Skip to main content

1.11.3 - 2024-04-04

Added

  • Common: add support for SCRIPT-type jobs in BigQuery #2564 @kacpermuda
    In the case of SCRIPT-type jobs in BigQuery, no lineage was being extracted because the SCRIPT job had no lineage information - it only spawned child jobs that had that information. With this change, the integration extracts lineage information from child jobs when dealing with SCRIPT-type jobs.
  • Spark: support for built-in lineage extraction #2272 @pawel-big-lebowski
    This PR adds a spark-interfaces-scala package that allows lineage extraction to be implemented within Spark extensions (Iceberg, Delta, GCS, etc.). The Openlineage integration, when traversing the query plan, verifies if nodes implement defined interfaces. If so, interface methods are used to extract lineage. Refer to the README for more details.
  • Spark/Java: add support for Micrometer metrics #2496 @mobuchowski
    Adds a mechanism for forwarding metrics to any Micrometer-compatible implementation. Included: MeterRegistryyFactory, MicrometerProvider, StatsDMetricsBuilder, metrics config in OpenLineage config, and a Java client implementation.
  • Spark: add support for telemetry mechanism #2528 @mobuchowski
    Adds timers, counters and additional instrumentation in order to implement Micrometer metrics collection.
  • Spark: support query option on table read #2556 @mobuchowski
    Adds support for the Spark-BigQuery connector's query input option, which executes a query directly on BigQuery, storing the result in an intermediate dataset, bypassing Spark's computation layer.
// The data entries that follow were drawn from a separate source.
{"formula": "Cd2Zn3S5", "sg": "R3m", "case": "+3.6% biaxial strain in the (0001) plane, other dimensions held", "xc": "DFT-PBEsol", "electron effective mass [electron masses]": 0.13}
{"formula": "La2In2N3F3", "sg": "No. 6", "xc": "DFT-r2SCAN", "electron effective mass [electron masses]": 0.39}
{"formula": "Ga8SnGeO16", "sg": "No. 2", "xc": "DFT-r2SCAN", "electron effective mass [electron masses]": 0.27}
{"formula": "GaAl2Sb3", "sg": "Imm2", "xc": "DFT-PBEsol", "electron effective mass [electron masses]": 0.15}
{"formula": "WMoO6", "sg": "No. 103", "case": "-1% biaxial strain in the (110) plane", "xc": "revPBE", "remark": "doubtful", "electron effective mass [electron masses]": 0.24}
{"formula": "TaNb2VO10", "sg": "No. 6", "xc": "MS2", "electron effective mass [electron masses]": 1.80}
{"formula": "MgSnZn2O4", "sg": "P3m1", "xc": "DFT-r2SCAN", "electron effective mass [electron masses]": 0.49}
{"formula": "Sr2ZrSnO6", "sg": "No. 38", "xc": "DFT-PBEsol", "electron effective mass [electron masses]": 0.32}
{"formula": "HfSiO4", "sg": "C2", "case": "at 4 GPa", "xc": "r2SCAN+rVV10", "electron effective mass [electron masses]": 0.74}
{"formula": "Mg2CdZn3O6", "sg": "No. 156", "case": "+1% biaxial strain in the (11-20) plane", "xc": "PBEsol+D3", "electron effective mass [electron masses]": 0.24}
{"formula": "rutile germanium dioxide", "sg": "No. 136", "case": "+1% biaxial strain in the (001) plane", "xc": "PBE+D3(BJ)-ATM", "electron effective mass [electron masses]": 0.22}
{"formula": "K2PtBr4 (potassium tetrabromoplatinate(II))", "sg": "No. 123", "xc": "DFT-PBE", "electron effective mass [electron masses]": 0.75}
{"formula": "BaAl2ZrO6", "sg": "R32", "case": "at 4.5 GPa", "xc": "DFT-PBEsol", "electron effective mass [electron masses]": 1.57}
{"formula": "2H-AgInO2", "sg": "P63/mmc", "case": "-3% biaxial strain in the (0001) plane, other dimensions held", "xc": "DFT-PBE", "remark": "doubtful: the differences between the cells may be largely numerical noise or rounding", "electron effective mass [electron masses]": 0.29}
{"formula": "Al2NP", "sg": "P-6m2", "xc": "vdW-DF-cx", "electron effective mass [electron masses]": 0.15}
{"formula": "Cd2ZnSeTe2", "sg": "No. 44", "case": "+3% biaxial strain in the (100) plane, other dimensions held", "xc": "GLLB-SC", "electron effective mass [electron masses]": 0.07}
{"formula": "Sc2InGaO6", "sg": "No. 164", "case": "-1.5% uniaxial strain along [11-20]", "xc": "DFT-PBEsol", "electron effective mass [electron masses]": 0.27}
{"formula": "Cd2ZnS2Se", "sg": "No. 156", "case": "+2.25% biaxial strain in the (0001) plane", "xc": "GLLB-SC", "electron effective mass [electron masses]": 0.16}
{"formula": "In2SeS", "sg": "No. 164", "case": "+1% biaxial strain in the (0001) plane, other dimensions held", "xc": "PBE+D3(BJ)", "electron effective mass [electron masses]": 0.09}
{"formula": "BaPbTi2O6", "sg": "No. 123", "xc": "mBJ", "remark": "doubtful", "electron effective mass [electron masses]": 0.85}
{"formula": "Mg2GeSiO6", "sg": "Cc", "xc": "DFT (LDA)", "electron effective mass [electron masses]": 0.44}
{"formula": "Mo4Se5Te3", "sg": "P3m1", "xc": "PBE+D3(BJ)", "electron effective mass [electron masses]": 0.58}
{"formula": "Zn3InGaO6", "sg": "No. 160", "xc": "DFT (LDA)", "electron effective mass [electron masses]": 0.20, "expt.": "Zn3InGaO6 (R-3m): electron mass = 0.2 m_e (Seebeck coefficient against carrier density)"}
{"formula": "Bi5SbTe9", "case": "sheet, -0.5% biaxial strain in its plane", "xc": "PBEsol+D3(BJ)", "electron effective mass [electron masses]": 0.09}
{"formula": "InGaS2", "sg": "No. 187", "xc": "DFT (LDA)", "electron effective mass [electron masses]": 0.15}
{"formula": "Ge5Si", "sg": "Imm2", "xc": "GFN1-xTB (tight binding)", "remark": "doubtful: the gap is so narrow that the bands may be inverted", "electron effective mass [electron masses]": 0.28}
{"formula": "GeSi5N8", "sg": "No. 6", "case": "-1.5% biaxial strain in the (001) plane", "xc": "GFN1-xTB (tight binding)", "electron effective mass [electron masses]": 0.83}
{"formula": "ZnCdCu2F8", "sg": "No. 66", "xc": "PBE+U", "remark": "doubtful", "electron effective mass [electron masses]": 4.09}
{"formula": "Na4AuCuP2", "sg": "No. 12", "case": "-1.5% biaxial strain in the (100) plane", "xc": "DFT-PBE", "electron effective mass [electron masses]": 0.22}
{"formula": "wurtzite ZnS", "sg": "P63mc", "xc": "DFT-PBE", "remark": "doubtful", "electron effective mass [electron masses]": 0.18, "expt.": "electron mass = 0.28 m_e (experimental value quoted from Madelung's 1992 compilation)"}
{"formula": "MgSnO2", "sg": "No. 99", "case": "at 6 GPa", "xc": "PBE+D3(BJ)", "electron effective mass [electron masses]": 0.42}
{"formula": "KScTi2O6", "sg": "No. 25", "xc": "DFT-PBEsol", "remark": "doubtful", "electron effective mass [electron masses]": 1.35}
First-principles data

At the r²SCAN level, delta-UGd6O12 shows a mean net atomic charge of Gd from Bader analysis of 2.15 e, a mean net atomic charge of U from Bader analysis of 2.96 e and a mean net atomic charge of O from Bader analysis of -1.32 e.

At the r²SCAN+rVV10 level, Au2Ba2SbAs (space group No. 187) shows a mean net atomic charge of Ba from Bader analysis of 1.36 e, a mean net atomic charge of Au from Bader analysis of -0.73 e, a mean net atomic charge of Sb from Bader analysis of -0.49 e and a mean net atomic charge of As from Bader analysis of -0.78 e.

According to r²SCAN, CuCaAs2 (space group No. 62) has a mean net atomic charge of Ca from Bader analysis of 1.42 e, a mean net atomic charge of Cu from Bader analysis of 0.14 e and a mean net atomic charge of As from Bader analysis of -0.78 e.

According to r²SCAN+rVV10, TlInPaBr6 (space group P-31c) has a mean net atomic charge of Tl from Bader analysis of 0.73 e, a mean net atomic charge of In from Bader analysis of 0.76 e, a mean net atomic charge of Pa from Bader analysis of 2.31 e and a mean net atomic charge of Br from Bader analysis of -0.63 e.

According to r²SCAN+rVV10, Y6SiAs2Te3 (space group C2/m) has a mean net atomic charge of Y from Bader analysis of 1.73 e, a mean net atomic charge of Si from Bader analysis of -2.20 e, a mean net atomic charge of As from Bader analysis of -1.96 e and a mean net atomic charge of Te from Bader analysis of -1.43 e.

According to r²SCAN, RbAgN2O6 (space group No. 14) has a mean net atomic charge of Rb from Bader analysis of 0.91 e, a mean net atomic charge of Ag from Bader analysis of 0.78 e, a mean net atomic charge of N from Bader analysis of 0.89 e and a mean net atomic charge of O from Bader analysis of -0.58 e.

At the r²SCAN+rVV10 level, SrY2S4 (space group Cmcm) shows a mean net atomic charge of Sr from Bader analysis of 1.55 e, a mean net atomic charge of Y from Bader analysis of 2.03 e and a mean net atomic charge of S from Bader analysis of -1.40 e.

At the r²SCAN+rVV10 level, C12H12BN8O4PbRe (space group No. 2) shows a mean net atomic charge of Pb from Bader analysis of 1.40 e, a mean net atomic charge of Re from Bader analysis of 2.90 e, a mean net atomic charge of B from Bader analysis of 2.32 e, a mean net atomic charge of C from Bader analysis of 0.61 e, a mean net atomic charge of O from Bader analysis of -0.95 e and a mean net atomic charge of N from Bader analysis of -1.44 e.

At the r²SCAN level, In2Ag5F12 (space group No. 12) shows a mean net atomic charge of Ag from Bader analysis of 0.88 e, a mean net atomic charge of In from Bader analysis of 2.21 e and a mean net atomic charge of F from Bader analysis of -0.74 e.

According to r²SCAN, AgCu3Y4 (space group No. 47) has a mean net atomic charge of Y from Bader analysis of 1.53 e, a mean net atomic charge of Cu from Bader analysis of -1.52 e and a mean net atomic charge of Ag from Bader analysis of -1.57 e.

At the r²SCAN level, Ir5CoHf6 (space group No. 10) shows a mean net atomic charge of Hf from Bader analysis of 1.69 e, a mean net atomic charge of Co from Bader analysis of -0.69 e and a mean net atomic charge of Ir from Bader analysis of -1.90 e.

At the r²SCAN level, Eu2Si (space group No. 62) shows a mean net atomic charge of Eu from Bader analysis of 1.09 e and a mean net atomic charge of Si from Bader analysis of -2.19 e.

According to r²SCAN+U+rVV10, MoTlHBr6 (space group No. 5) has a mean net atomic charge of Tl from Bader analysis of 0.85 e, a mean net atomic charge of Mo from Bader analysis of 1.55 e, a mean net atomic charge of H from Bader analysis of 0.29 e and a mean net atomic charge of Br from Bader analysis of -0.45 e.

At the r²SCAN level, Sc4SiPSe2 (space group P2/m) shows a mean net atomic charge of Sc from Bader analysis of 1.65 e, a mean net atomic charge of Si from Bader analysis of -1.90 e, a mean net atomic charge of P from Bader analysis of -1.86 e and a mean net atomic charge of Se from Bader analysis of -1.41 e.

At the r²SCAN level, AuNb7 (space group No. 123) shows a mean net atomic charge of Nb from Bader analysis of 0.21 e and a mean net atomic charge of Au from Bader analysis of -1.50 e.

At the r²SCAN level, ZnPd9Mg2 (space group No. 123) shows a mean net atomic charge of Mg from Bader analysis of 1.62 e, a mean net atomic charge of Pd from Bader analysis of -0.43 e and a mean net atomic charge of Zn from Bader analysis of 0.58 e.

First-principles data

At the r2SCAN level, ordered IrSn0.5Ge0.5 (space group P-3m1, trigonal) (4 + 4 superlattice) shows a V/N of 18 Å³ per atom. At the PBEsol level, CaAsH (space group R3m, rhombohedral) shows a V/N of 18 Å³ per atom. According to PBEsol, InSnCu2 (space group P-3m1, trigonal) (4 + 4 superlattice) has a near-Fermi-level density of states (DOS, window half-width ≈ 0.4 eV) of 0.356 states/eV per atom. At the PBEsol level, A15 Ti3Pd shows a near-Fermi-level density of states (DOS, window half-width ≈ 0.4 eV) of 1.316 states/eV per atom. At the vdW-DF-cx level, TaWRu4In2 (space group R-3m, rhombohedral) (1 + 1 superlattice) shows a near-Fermi-level density of states (DOS, window half-width ≈ 0.4 eV) of 0.823 states/eV per atom. According to MS0, GaVO4 (space group I-4, tetragonal) (remark: doubtful: it includes the strain energy of another functional's geometry) has a formation energy of -2.3 eV per atom. At the RPA@r2SCAN level, rock-salt InP (space group Fm-3m, cubic) shows a formation energy of -0.1 eV per atom. Measurements on InP (F-43m) find a formation enthalpy of -88.7 kJ/mol (298 K). At the r2SCAN level, AgPtB (space group P-3m1, trigonal) (4 + 4 superlattice) shows a formation energy of 0.3 eV per atom. According to TASK, a sheet of PbAt2 (two layers, turned 180°, At over Pb) has an EA of 3.0 eV. According to PBEsol, TaRu2In (space group Fm-3m, cubic) has a formation energy of -0.3 eV per atom. At the SG4 level, Mo2W2Ir2PtAg (space group Pm) (2 + 2 superlattice) shows a formation energy of -0.1 eV per atom. According to PBEsol, AgCu (space group R-3m, rhombohedral) has a near-Fermi-level density of states (DOS, window half-width ≈ 0.4 eV) of 0.285 states/eV per atom. According to HSE06, PdAg2Au2 (space group Pmmn, orthorhombic) (2 + 2 superlattice) (remark: doubtful: it includes the strain energy of another functional's geometry) has a formation energy of -0.1 eV per atom. According to SCAN, Cu4Ge2Se3S3 (space group Pmm2, orthorhombic) (1 + 1 superlattice) (remark: doubtful: it includes the strain energy of another functional's geometry) has a formation energy of -0.3 eV per atom. At the mBEEF level, IrRhCo8 (space group P2/m, monoclinic) (1 + 1 superlattice) shows a magnetic moment of 1.6 μB/atom. At the vdW-DF-C09 level, HfZr2N (space group Cmc21) shows a near-Fermi-level density of states (DOS, window half-width ≈ 0.4 eV) of 0.676 states/eV per atom. According to PBEsol, Ni2CuAl3 (space group Cmmm) has a lattice parameter a of 4.082 angstrom, a b-axis lattice constant of 12.27 angstrom, a unit-cell edge length c of 2.893 angstrom, a mass density of 6.003 g/cm³, an average nearest-neighbour interatomic distance of 2.481 angstrom and a mean bond length at the Ni site for 8-fold coordination of 2.492 angstrom. At the PBEsol level, Mg2Cd2SSe3 (space group Cm, monoclinic) shows a calculated E_gap of 1.3 eV. At the LDA level, Pd6AlIn (space group R-3m) (2 + 2 superlattice) (remark: doubtful: it includes the strain energy of another functional's geometry) shows a formation energy of -0.5 eV per atom. At the PBEsol level, CoAlSi (space group P4/nmm) shows a V/N of 13 Å³ per atom. At the PBEsol+DMFT level, CuPtCo2O4 (space group P2/m, monoclinic) (1 + 1 superlattice) shows a maximum dynamically screened moment of a d shell in the paramagnetic state of 0.221 μ_B, a maximum equal-time d-shell moment of 1.109 μ_B and a quasiparticle mass enhancement of 1.172. According to PBEsol, MgCdY6Al4 (space group P4/mmm, tetragonal) (2 + 2 superlattice) has a near-Fermi-level density of states (DOS, window half-width ≈ 0.4 eV) of 0.586 states/eV per atom. At the PBEsol level, ScSe (space group P63/mmc, hexagonal) shows a formation energy of -1.7 eV per atom. At the LDA level, Heusler FeCo2Ge (space group Fm-3m, cubic) shows a near-Fermi-level density of states (DOS, window half-width ≈ 0.4 eV) of 1.049 states/eV per atom, a spin polarisation of the electronic states near the Fermi level of -64.37 % and a largest local spin magnetic moment μ_spin of 2.891 μ_B.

{"formula": "Sr2PtH4", "sg": "I4/mmm", "xc": "optB88-vdW", "volume [Å^3/atom]": 15}
{"formula": "TiV2", "sg": "Fd-3m", "xc": "PBEsol", "density of states within about 0.2 eV of the Fermi energy [states/eV per atom]": 2.589, "c11 [GPa]": 155.9, "c12 [GPa]": 160.4, "c44 [GPa]": -4.08}
{"formula": "Rb2TeCl4I2", "sg": "I4/m", "case": "on the lattice of Cs2TeCl4I2", "xc": "PBEsol", "lowest optical phonon frequency at Γ (imaginary shown as negative) [1/cm]": 25.02, "direction-averaged optical dielectric constant": 4.003, "long-wavelength refractive index n∞ averaged over polarisation directions": 2.001, "Δn (ne − no)": 0.369}
{"formula": "Sc2TeSe3", "sg": "P1", "case": "-1.5% biaxial strain in the (010) plane", "xc": "LDA", "strain-induced change in total energy [meV atom⁻¹]": 2.877, "average of the two in-plane principal stresses (tension taken as positive) [GPa]": -1.321}
{"formula": "10H-silicon carbide", "sg": "P3m1", "case": "+1% strain applied along the [0001] axis", "xc": "PBE0-1/3", "calculated band gap [eV]": 4.2, "experimental value": "unstrained SiC (phase not stated): band gap = 3.0 eV (indirect)"}
{"formula": "ordered In0.25Al0.75Sb0.25As0.75", "sg": "P3m1", "case": "biaxial ε∥ = +1.5%, (10-10) plane", "xc": "r²SCAN", "volume [Å^3/atom]": 26}
{"formula": "La2PtGa", "sg": "Amm2", "xc": "OFR2", "enthalpy of formation [eV atom⁻¹]": -0.9}
{"formula": "2H-MoTe2", "sg": "P63/mmc", "case": "+0.5% uniaxial strain along [11-20]", "xc": "r²SCAN+rVV10", "a [Å]": 3.547, "lattice constant c [Å]": 14.19, "density [g/cm^3]": 7.518, "mean nearest-neighbour (NN) spacing [Å]": 2.723, "minimum first-shell distance around Mo [Å]": 2.723, "longest Mo–neighbour distance in the first coordination sphere [Å]": 2.727, "experimental value": "unstrained MoTe2 (P63/mmc): density = 7.7 g/cm³; unstrained MoTe2 (P63/mmc): a = 3.518, c = 13.974 Å (diffraction)"}
{"formula": "V5Ga", "sg": "Cmmm", "xc": "optB88-vdW", "density of states within about 0.2 eV of the Fermi energy [states/eV per atom]": 1.037}
{"formula": "GdSnN", "sg": "P4/nmm", "case": "external pressure of 2 GPa", "xc": "HSE06", "calculated band gap [eV]": 0.0}
{"formula": "chalcopyrite copper indium telluride", "xc": "SOGGA", "enthalpy of formation [eV atom⁻¹]": -0.2, "experimental value": "formation enthalpy = -0.2775 eV/atom"}
{"formula": "ordered Ga0.75Al0.25P0.5Sb0.5", "sg": "P3m1", "case": "+2% strain applied along the [11-20] axis", "xc": "r²SCAN", "a [Å]": 4.093, "lattice constant c [Å]": 13.52, "density [g/cm^3]": 4.529, "mean nearest-neighbour (NN) spacing [Å]": 2.449, "minimum first-shell distance around Sb [Å]": 2.578, "longest Sb–neighbour distance in the first coordination sphere [Å]": 2.654}
{"formula": "Ga4As3Bi", "sg": "Amm2", "xc": "AM05", "calculated band gap [eV]": 0.0}
{"formula": "Cd2HgSSe2", "sg": "Cmc21", "xc": "r²SCAN+D3(BJ)", "electron effective mass m* [m_0]": 0.07}
{"formula": "ZrTiSn", "sg": "P4/nmm", "xc": "PBEsol", "volume [Å^3/atom]": 20}
{"formula": "ScCo2Pb", "sg": "Fm-3m", "xc": "rMS-RPBEl", "magnetic moment per atom [μB per atom]": 0.3}
{"formula": "KRhSe2", "sg": "R3m", "case": "biaxial ε∥ = +1.5%, (0001) plane", "xc": "HSE12", "remark": "without LO-TO splitting", "ω_max(Γ) [1/cm]": 253}
{"formula": "MgScZr2C", "sg": "P4/mmm", "xc": "PET-OMAD-S (machine-learned potential)", "c44 [GPa]": 63.63, "Voigt-Reuss-Hill Poisson ratio ν_VRH": 0.240, "speed of sound (longitudinal, polycrystalline) [km s⁻¹]": 6.500, "isotropic aggregate VS [km s⁻¹]": 3.803, "Debye temperature from elastic wave velocities [K]": 472.7}
{"formula": "MgHgBeS3", "sg": "Imm2", "xc": "r²SCAN", "enthalpy of formation [eV atom⁻¹]": -1.0}
{"formula": "MnCu2Sb", "sg": "Fm-3m", "xc": "TM", "calculated band gap [eV]": 0.0}
{"formula": "wurtzite ZnO", "sg": "P63mc", "case": "+3% shear strain between [1-100] and [11-20]", "xc": "PBEsol", "calculated band gap [eV]": 0.7, "experimental value": "unstrained ZnO (P63mc): band gap = 3.2 eV (300 K)"}
{"formula": "Al6P5As", "sg": "P-4m2", "xc": "r²SCAN", "lowest optical phonon frequency at Γ (imaginary shown as negative) [1/cm]": 83.46, "average κL at 300 K [W m⁻¹ K⁻¹]": 55.95, "lattice thermal conductivity perpendicular to the c axis at 300 K [W m⁻¹ K⁻¹]": 65.44, "κL,c(300 K) [W m⁻¹ K⁻¹]": 36.96, "isotropic average of the lattice thermal conductivity tensor at 300 K in the absence of isotopic disorder [W m⁻¹ K⁻¹]": 55.95}
{"formula": "Hf2InN", "sg": "P63/mmc", "case": "under biaxial strain of +3% in the (11-20) plane, other dimensions fixed", "xc": "PBEsol", "density of states within about 0.2 eV of the Fermi energy [states/eV per atom]": 0.377, "strain-induced change in total energy [meV atom⁻¹]": 31.90, "average of the two in-plane principal stresses (tension taken as positive) [GPa]": 9.558}
{"formula": "La3As2S", "sg": "P-3m1", "xc": "MACE-MPA-0 (machine-learned potential)", "lowest optical phonon frequency at Γ (imaginary shown as negative) [1/cm]": 74.87}
{"formula": "MgThN2", "sg": "Pmmn", "xc": "rVV10+SOC", "bulk modulus K [GPa]": 100}
{"formula": "ordered Ge0.375Si0.625", "sg": "R3m", "xc": "HSE12s+SOC", "calculated lowest direct bandgap [eV]": 1.417}
{"formula": "Sr3FeCu2O6", "sg": "C2/m", "case": "on the lattice of Ca3FeCu2O6", "xc": "LDA+SOC", "density of states within about 0.4 eV of the Fermi energy [states/eV per atom]": 0.274, "largest on-site spin moment [μ_B]": 2.492, "largest single-atom μ_orb (magnitude) [μ_B]": 0.069}
{"formula": "TiAl5", "sg": "P6322", "xc": "r²SCAN", "density [g/cm^3]": 3.170, "mean nearest-neighbour (NN) spacing [Å]": 2.807, "a [Å]": 4.928, "lattice constant c [Å]": 9.106, "average distance from the Ti site to its 12 nearest neighbors [Å]": 2.825}
{"formula": "manganese(II) oxide", "sg": "Cmc21", "xc": "PBEsol", "volume [Å^3/atom]": 12, "experimental value": "MnO (Fm-3m): volume = 11.02 Å³/atom (diffraction)"}
{"formula": "CaAuSb", "sg": "P63mc", "case": "-2.4% strain applied along the [1-100] axis", "xc": "sX-LDA", "calculated band gap [eV]": 0.0}
{"formula": "HfPbSe3Te", "sg": "P3m1", "case": "biaxial ε∥ = +0.8%, (0001) plane", "xc": "rVV10", "density of states within about 0.2 eV of the Fermi energy [states/eV per atom]": 0.314, "strain-induced change in total energy [meV atom⁻¹]": 0.899, "average of the two in-plane principal stresses (tension taken as positive) [GPa]": 0.649}
{"formula": "antiperovskite Ca3SnO", "sg": "Pm-3m", "xc": "r²SCAN0", "calculated band gap [eV]": 1.1}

Due to this, the lineage is retrieved using the SQL parser, similarly to JDBCRelation.
  • Spark: change SparkPropertyFacetBuilder to support recording Spark runtime #2523 @Ruihua98
    Modifies SparkPropertyFacetBuilder to capture the RuntimeConfig of the Spark session because the existing SparkPropertyFacet can only capture the static config of the Spark context. This facet will be added in both RDD-related and SQL-related runs.
  • Spec: add fileCount to dataset stat facets #2562 @dolfinus
    Adds a fileCount field to DataQualityMetricsInputDatasetFacet and OutputStatisticsOutputDatasetFacet specification.

Fixed

  • dbt: dbt-ol should transparently exit with the same exit code as the child dbt process #2560 @blacklight
    Makes dbt-ol transparently exit with the same exit code as the child dbt process.
  • Flink: disable module metadata generation #2531 @HuangZhenQiu
    Disables the module metadata generation for Flink to fix the problem of having gradle dependencies to submodules within openlineage-flink.jar.
  • Flink: fixes to version 1.19 #2507 @pawel-big-lebowski
    Fixes the class not found issue when checking for Cassandra classes. Also fixes the Maven pom dependency on subprojects.
  • Python: small improvements to .emit() method logging & annotations #2539 @dolfinus
    Updates OpenLineage.emit debug messages and annotations.
  • SQL: show error message when OpenLineageSql cannot find native library #2547 @dolfinus
    When the OpenLineageSql class could not load a native library, if returned None for all operations. But because the error message was suppressed, the user could not determine the reason.
  • SQL: update code to conform to upstream sqlparser-rs changes #2510 @mobuchowski
    Includes tests and cosmetic improvements.
  • Spark: fix access to active Spark session #2535 @pawel-big-lebowski
    Changes behavior so IllegalStateException is always caught when accessing SparkSession.
  • Spark: fix Databricks environment #2537 @pawel-big-lebowski
    Fixes the ClassNotFoundError occurring on Databricks runtime and extends the integration test to verify DatabricksEnvironmentFacet.
  • Spark: fixed memory leak in JobMetricsHolder #2565 @d-m-hThe JobMetricsHolder#cleanUp(int) method now correctly purges unneeded state from both maps.
  • Spark: fixed memory leak in UnknownEntryFacetListener #2557 @pawel-big-lebowskiPrevents storing the state when a facet is disabled, purging the state after populating run facets.
  • Spark: fix parsing JDBCOptions(table=...) containing subquery #2546 @dolfinus
    Prevents openlineage-spark from producing datasets with names like `database.(select from table)` for JDBC sources.*
  • Spark/Snowflake: support query option via SQL parser #2563 @mobuchowski
    When a Snowflake job is bypassing Spark's computation layer, now the SQL parser will be used to get the lineage.
  • Spark: always catch IllegalStateException when accessing SparkSession #2535 @pawel-big-lebowski
    IllegalStateException was not being caught.